In an amended complaint from the pension fund filed in April, it claimed Ryanair and Mr O'Leary made false and misleading statements to shareholders regarding its employment issues.
"The disclosure of the truth about Ryanair's need to recognise unions and resulting increased costs and decreased profits had a devastating impact on the company's shareholders, wiping out millions in shareholder value and causing substantial damage to plaintiff," lawyers for the pension fund have claimed in court documents.
The complaint added: "Defendant O'Leary made, or caused to be made, false and misleading statements that maintained artificial inflation in the price of Ryanair ADSs."
The ADSs are American Depository Shares traded in the United States. The pension fund has launched the complaint against Ryanair as a class action suit. It's not unusual for shareholders in the United States to initiate such lawsuits after share price declines.
And in grudging admiration for the outspoken airline boss, the fund's lawyers said: "Defendant O'Leary had a reputation as an aggressive and penny-pinching, albeit brilliant, businessman who, in his own words, 'didn't give a s***' what customers or the general public thought of him."
Ryanair has previously said the claims against the airline and Mr O'Leary were "false" and "doomed to fail".
Lawyers for the airline and its boss have told the New York court where the complaint against them has been filed that they intend to file a motion this week to have the case dismissed.

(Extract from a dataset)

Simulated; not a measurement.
{"formula": "Mg2Cr3O8", "space_group": "P-1", "property": "relaxed structure and formation energy", "method": {"name": "r²SCAN+U (U = 1 eV on Cr)", "program": "dft", "known_error": "On oxides and halides with a U in our tests, it missed measured formation enthalpies by 0.03 eV per atom and volumes by 1% on average. Its competing phases and elements may have used any of our builds. Put on one zero, their energies agreed within 0.13 meV per atom in nine of ten, but about one magnetic run in fifty ended in another state."}, "notes": ["A learned potential took the relaxation's first steps, and DFT finished it. No distortion of lower symmetry was looked for, except any that an order of spins or orbitals brings, so the crystal may be unstable against one.", "The hull is built from a list of measured and predicted phases of these elements, in the same method. Most of those were relaxed by a learned potential and then loosely by DFT, which in a few left the potential's cell as it was.", "The energies of the metals with a U, and of O₂, F₂ and Cl₂, each have a shift that is fitted to measured formation enthalpies.", "A label such as Cr1 counts that element's sites, in the structure's order.", "The formation energy is relative to hcp Mg, Cr's fitted energy and O₂'s fitted energy.", "r²SCAN+U can choose the wrong magnetic order, or give one to a crystal that really has none.", "With a U, an order of the d orbitals can distort a crystal far more than it really does."], "caution": "Some of these results are doubtful; see the notes after them.", "structure": {"cell": {"a": 4.902, "b": 5.647, "c": 5.796, "alpha": 111.83, "beta": 91.23, "gamma": 113.61}, "sites": [["Mg", "2i", 0.1871, 0.4284, 0.6692], ["Cr", "1a", 0, 0, 0], ["Cr", "2i", 0.4986, 0.978, 0.2538], ["O", "2i", 0.076, 0.7985, 0.1584], ["O", "2i", 0.0869, 0.7681, 0.6884], ["O", "2i", 0.4409, 0.2204, 0.0841], ["O", "2i", 0.4586, 0.2205, 0.5828]], "relaxed_in": "r²SCAN+U (U = 1 eV on Cr)", "before_relaxation": {"source": "a calculated one from the Alexandria database", "space_group": "C2/m", "cell": {"a": 10.271, "b": 5.873, "c": 4.94, "beta": 110.52}, "sites": [["Mg", "4i", 0.2747, 0, 0.8449], ["Cr", "2a", 0, 0, 0], ["Cr", "4h", 0, 0.2609, 0.5], ["O", "4i", 0.1097, 0, 0.4225], ["O", "4i", 0.3975, 0, 0.5832], ["O", "8j", 0.1136, 0.2251, 0.9079]]}}, "values": {"formation_energy_eV_per_atom": -2.341, "energy_above_hull_meV_per_atom": 88, "band_gap_eV": 0.5, "gap_is_direct": false, "least_direct_gap_eV": 0.62, "density_g_per_cm3": 4.13, "volume_Å3_per_atom": 10.29, "magnetic_order": "ferromagnetic", "kind_of_order_is_decided_in_this_method": false, "net_moment_μB_per_formula_unit": 6.0, "dimensions_of_bonding": 3, "is_polar": false, "nearest_neighbours_Å": {"Cr–O": 1.78, "Mg–O": 2.0}, "neighbours": {"Mg": "5 O at 2.00 to 2.13 Å [MgO₅ square pyramid]", "Cr1 and Cr2": "6 O at 1.78 to 2.05 Å [CrO₆ octahedron, uneven bonds, angles 81 to 102°]", "O1 and O4": "2 Cr at 1.78 to 1.96 Å and 1 Mg at 2.00 to 2.06 Å", "O2": "2 Cr at 1.89 and 1.97 Å and 2 Mg at 2.08 and 2.13 Å", "O3": "3 Cr (1 at 1.95, 1 at 1.96 and 1 at 2.05 Å) and 1 Mg at 2.05 Å"}, "shortest_distances_of_other_pairs_Å": {"Cr–Cr": 2.77, "Mg–Cr": 2.92, "Mg–Mg": 3.17}, "lowest_mixture_of_other_formulas": [{"formula": "MgCr2O4", "space_group": "Fd-3m", "share_of_atoms": 0.538, "formation_energy_eV_per_atom": -2.621, "structure_is_from": "the Materials Project"}, {"formula": "MgCrO4", "space_group": "Cmcm", "share_of_atoms": 0.462, "formation_energy_eV_per_atom": -2.205, "structure_is_from": "the Materials Project"}], "energy_above_that_mixture_meV_per_atom": 88}, "notes_on_the_results": {"notes": ["The crystal's relaxation began in space group C2/m with 13 atoms in the primitive cell, and didn't keep that symmetry.", "Through its 5 O, Mg shares edges with 1 Mg and 1 Cr, and corners with 9 Cr. Through its 6 O, Cr1 shares edges with 4 Cr, and corners with 8 Mg. Through its 6 O, Cr2 shares edges with 1 Mg and 4 Cr, and corners with 5 Mg.", "Another structure of this formula, one from the Materials Project in space group P6_3mc, lies 16 meV per atom below the crystal. That structure has a formation energy of −2.357 eV per atom and 10.4 Å³ per atom, and is listed with 26 atoms in its primitive cell. On its own mesh of k-points, that structure's gap is 0.6 eV in r²SCAN+U (a full calculation may find another magnetic order, and a gap that differs by about 1 eV).", "The magnetic order is undecided, since the lowest states are too close to rank with confidence.", "The gap depends on the order: in r²SCAN+U and on the same k-points, another state, with opposed spins and no net moment, has a gap that is 0.19 eV wider.", "Occupations of the d shells' natural orbitals, out of 1 for each spin, with U = 1 eV on Cr: Cr1, majority 0.98, 0.97, 0.48, 0.42, 0.35 and minority 0.32, 0.30, 0.17, 0.13, 0.11; Cr2, majority 0.98, 0.94, 0.44, 0.41, 0.36 and minority 0.33, 0.31, 0.20, 0.14, 0.13.", "The electrons with a U may settle in several states, and this is the lowest that a search found in this cell. The orbitals with a U have less symmetry than the starting structure, and the atoms were free to follow.", "The band gap is indirect, from the zone-boundary point k = (0, 0.5, −0.5) to Γ. Both edges of the gap belong to the majority spin. The least direct gap within one spin lies at the zone-boundary point k = (0.5, 0, 0). Here k is in the reciprocal axes of the conventional cell.", "In our tests on oxides of tetravalent or pentavalent Cr, so narrow a gap in r²SCAN with a U was typically a quarter of HSE06's. So it may be several times too narrow, though the only one that we could set against measurement was too wide."]}, "run_times": {"relaxation_and_ground_state": ["The learned potential PET-OMat, first guess at the structure, which DFT may not use (13 atoms): 9 s on 4 vCPUs (Intel Xeon).", "r²SCAN+U single point, 11 runs (13 atoms): from 11 s (150 k-points, light settings) to 24 s (72 k-points, spin-polarised) on 4 vCPUs, summing to 3.1 min.", "r²SCAN+U single point, 42 runs (spin-polarised): from 9 s (13 atoms, 150 k-points, light settings) to 42 s (26 atoms, 192 k-points) on 16 vCPUs, summing to 11 min.", "r²SCAN+U search for the lowest filling of the orbitals, 4 runs (spin-polarised, light settings): from 11 s (13 atoms, 3×3×3 k-mesh) to 1.8 min (13 atoms, 24 k-points) on 4 vCPUs, summing to 3.9 min.", "r²SCAN+U relaxation, 8 runs (spin-polarised): from 15 s (13 atoms, 150 k-points, 2 steps) to 58 s (13 atoms, 135 k-points, 13 steps) on 16 vCPUs (AMD EPYC), summing to 4.5 min.", "r²SCAN+U single point with band energies, 3 runs (13 atoms, 336 k-points, spin-polarised): from 17 s (bands at 15 k-points) to 33 s (bands at 505 k-points) on 16 vCPUs (AMD EPYC), summing to 72 s.", "Together these used 5.0 vCPU-hours."]}}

The law firm, Cleary Gottlieb Steen & Hamilton, has sought permission from the court to file a lengthier memorandum of law in support of its motion than is typically permitted. Lawyers for the pension fund also want to submit a longer than permitted memorandum to oppose the motion.
The lawyers for Ryanair and Mr O'Leary confirm in the court filing there will be a "forthcoming motion to dismiss the first amended complaint, due on June 14".
A spokesman for Ryanair said: "We do not comment on pending legal matters."
Ryanair shares closed at €10.65 on Friday.